David Teel over at the Daily Press was going through the tax returns of the ACC schools and decided to make some comparisons and conclusions.

Of all the money the conference has divvied up amongst its schools in the last four years, the Virginia Tech Hokies have taken the biggest bite ($54M) and the Duke Blue Devils have taken the least ($45). The gap between them, which isn't much, comes out to about $2M/year.

The ACC seems to be a little bit more socialist than some of its counterparts, much to the chagrin of Florida State. The gap between the top earners and lowest earners is much smaller than the Pac-10/12 over the same amount of time.

With the new TV deal coming up, the ACC schools will see those numbers increase even more. And regardless of just how much those numbers do rise, it's going to be a boon for SU.

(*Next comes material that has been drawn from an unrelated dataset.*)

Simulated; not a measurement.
{"material": "Hf₂Pd on c-BN(001)", "family": "contacts to nitride semiconductors", "design": {"semiconductor": "c-BN", "face": "(001)", "contact": "Hf2Pd"}, "name": "Hf₂Pd on c-BN(001)", "semiconductor": "c-BN", "semiconductor_face": "(001)", "contact": "Hf2Pd", "contact_structure": "relaxed from COD 1522586", "contact_space_group": "I4/mmm", "spin": "none, so any magnetic order is left out", "terminating_element": null, "segregated_element": null, "method": "Periodic cells of alternating semiconductor and contact, each with two interfaces and its own orientation of the contact, which takes the strain. The learned potential PET-MAD chose each cell's endings and arrangement. Our DFT code then relaxed all but the semiconductor's middle in r²SCAN (PAW, 480 eV). A barrier joins r²SCAN's Fermi level to the bulk's HSE06 band edges through the electrostatic potential in that middle, with spin–orbit coupling in the valence edge. It and the interface energy are means of the cell's two interfaces. The interface energy is against the bulk semiconductor and the strained contact, whose strain energy is the learned potential's, at the chemical potentials given, which are in the middle of any range that is left free, and against the pure element for any added atoms. That with no reservoir has each cell at the potentials that favour it least, of those that the two crystals allow. A relaxation has settled once its forces are under 0.12 eV/Å and the next step promises under 0.03 eV, or once they are under 0.35 eV/Å and two steps have gained under 0.03 eV.", "check_against_measurements": {"summary": "This method failed its comparison with measurements on such contacts. Against published electron barriers of 13 contacts on GaN and AlN, it was 1.16 eV off (root mean square), though studies of n-type and p-type layers differ by more than that among themselves. Within one study, the difference between two contacts was 1.00 eV off, which is worse than the 0.42 eV of predicting none. AlGaN₂, BN, most compounds and interface energies are unchecked. That comparison came before the search was made to favour stoichiometric faces, and a rerun of most of its cases was still worse than predicting none. The calculated gaps of GaN and AlN are 3.15 and 5.61 eV, against a measured 3.43 (Liu et al., MRS Proceedings) and 6.02 (Physical Review B 82, 075208, 2010). So these values are this method's, and aren't known to be a real contact's.", "properties": {}}, "notes": ["with one cell, the barrier is that of the arrangement found, and another search could give a different one", "every interface is clean and at 0 K; the search lets the outer 3 to 4 Å of each crystal mix, which for a reactive metal can take up most or all of the contact, as that may be only 11 Å thick", "the search is short and can miss the lowest arrangement, and the barriers have no image lowering or band bending", "the k-mesh is shifted to leave out the zone's centre, so states at a band's very edge aren't sampled; a negative barrier means that the Fermi level lies in the band, and its size is rough", "VASP supplied the band edges' small steps from the k-mesh to the true extrema, and the spin–orbit shift", "in choosing the cells, any more or less N than a stoichiometric face has was priced at whichever end of the semiconductor's range of chemical potentials favours it least"], "electron_barrier_eV": 2.89, "hole_barrier_eV": 2.89, "hse06_band_gap_eV": 5.78, "interface_energy_J_per_m2": 2.33, "interface_energy_with_no_reservoir_J_per_m2": 2.53, "values_are": "means over the cells", "cells_without_a_result": 0, "barrier_standard_error_eV": 0.27, "barrier_standard_error_is": "from the 0.27 eV by which such a contact's cells usually scatter", "chemical_potentials_against_the_elements_eV": {"B": -1.32, "N": -1.32, "Hf": -0.39, "Pd": -0.78}, "cells": [{"contact_face": "(001)", "contact_strains_percent": [-1.1, -1.1], "area_angstrom2": 52.2, "formula": "B73Hf30N74Pd15", "electron_barrier_eV": 2.89, "hole_barrier_eV": 2.89, "interface_energy_J_per_m2": 2.33, "rough_electron_barriers_at_the_semiconductors_upper_and_lower_faces_from_the_field_in_its_middle_eV": [3.0, 2.79], "k_mesh": [4, 4, 1], "largest_force_eV_per_angstrom": 0.223, "relaxation_settled": true, "thickest_mixed_layer_angstrom": 0.0, "contact_atoms": 45, "contact_atoms_over_3.6_angstrom_from_the_semiconductors": 26, "structure_from_the_learned_potential": {"lattice_angstrom": [[5.11, 5.11, 0.0], [-5.11, 5.11, 0.0], [-0.372, -4.556, 33.812]], "species": ["Pd", "Pd", "Pd", "Pd", "Pd", "Hf", "Hf", "Hf", "Hf", "Hf", "N", "B", "N", "N", "N", "N", "B", "B", "B", "B", "B", "B", "B", "B", "N", "N", "N", "N", "N", "N", "N", "N", "B", "B", "B", "B", "B", "B", "B", "B", "N", "N", "N", "N", "N", "N", "N", "N", "B", "B", "B", "B", "B", "B", "B", "B", "N", "N", "N", "N", "N", "N", "N", "N", "B", "B", "B", "B", "B", "B", "B", "B", "N", "N", "N", "N", "N", "N", "N", "N", "B", "B", "B", "B", "B", "B", "B", "B", "N", "N", "N", "N", "N", "N", "N", "N", "B", "B", "B", "B", "B", "B", "B", "B", "N", "N", "N", "N", "N", "N", "N", "N", "B", "B", "B", "B", "B", "B", "B", "B", "N", "N", "N", "N", "N", "N", "N", "N", "B", "B", "B", "B", "B", "B", "B", "B", "N", "N", "N", "N", "N", "N", "N", "N", "B", "B", "B", "B", "B", "B", "B", "B", "N", "N", "N", "N", "N", "Hf", "Hf", "Hf", "Hf", "Hf", "Pd", "Pd", "Pd", "Pd", "Pd", "Hf", "Hf", "Hf", "Hf", "Hf", "Hf", "Hf", "Hf", "Hf", "Hf", "Pd", "Pd", "Pd", "Pd", "Pd", "Hf", "Hf", "Hf", "Hf", "Hf", "Hf", "Hf", "Hf", "Hf", "Hf"], "cartesian_positions_angstrom": [[1.296, 7.624, -11.536], [0.443, 4.543, -11.462], [-2.655, 5.605, -11.366], [3.283, 3.475, -11.39], [-0.452, 1.529, -11.312], [0.301, 9.603, -9.759], [2.428, 5.715, -9.705], [-1.502, 3.597, -9.664], [-0.643, 6.561, -9.628], [1.405, 2.495, -9.339], [2.482, 7.507, -8.539], [-1.385, 8.321, -8.302], [-1.261, 5.117, -8.163], [1.279, 5.016, -8.149], [-3.838, 5.226, -8.135], [3.821, 4.807, -8.112], [-2.558, 5.154, -7.308], [0.009, 5.078, -7.298], [-5.092, 5.116, -7.24], [2.522, 5.061, -7.209], [0.348, 2.573, -7.173], [2.544, 7.632, -7.152], [-0.232, 7.717, -7.127], [2.346, 2.603, -7.121], [-2.56, 3.817, -6.37], [0.008, 6.422, -6.379], [-0.004, 1.284, -6.347], [0.018, 3.835, -6.328], [2.562, 6.382, -6.328], [0.025, 8.944, -6.302], [-2.546, 6.393, -6.31], [2.519, 3.86, -6.232], [-1.267, 3.816, -5.439], [-1.266, 1.289, -5.412], [-1.286, 6.387, -5.414], [1.267, 6.391, -5.41], [-3.826, 6.38, -5.404], [1.291, 8.936, -5.399], [3.82, 3.842, -5.375], [1.258, 3.846, -5.36], [-1.275, 5.1, -4.54], [-3.828, 5.108, -4.519], [3.846, 5.12, -4.511], [-1.28, 2.558, -4.521], [-1.274, 7.664, -4.516], [1.28, 7.662, -4.521], [1.271, 2.55, -4.501], [1.26, 5.124, -4.502], [5.117, 5.11, -3.599], [-0.004, 2.553, -3.601], [-2.555, 2.553, -3.606], [-2.55, 5.109, -3.608], [2.556, 2.552, -3.598], [2.557, 5.116, -3.602], [-0.01, 5.113, -3.603], [0.001, 7.663, -3.603], [0.0, 1.278, -2.71], [0.0, 3.832, -2.71], [-2.555, 3.832, -2.71], [-2.555, 6.387, -2.71], [2.555, 3.832,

In the last four fiscal years, through 2010-11, the Orange received $30,276,525 from the Big East. The Panthers received $34,486,845. The ACC average for that span was $49,391,094.

Moreover, the ACC’s media revenue is set to increase by 30 percent, and the conference far better positioned than the Big East for college football’s impending four-team playoff and six-bowl hierarchy. The ACC champion will have guaranteed access to those six games; the Big East will not.

I've seen some people asking recently, "What is DOC Gross doing to improve the football program or the facilities?" Well...this. This is what he's doing.

The ACC won't be the richest conference around, not by a long shot. But Syracuse's financial position for the foreseeable future (however foreseeable college sports ever is) is pretty good.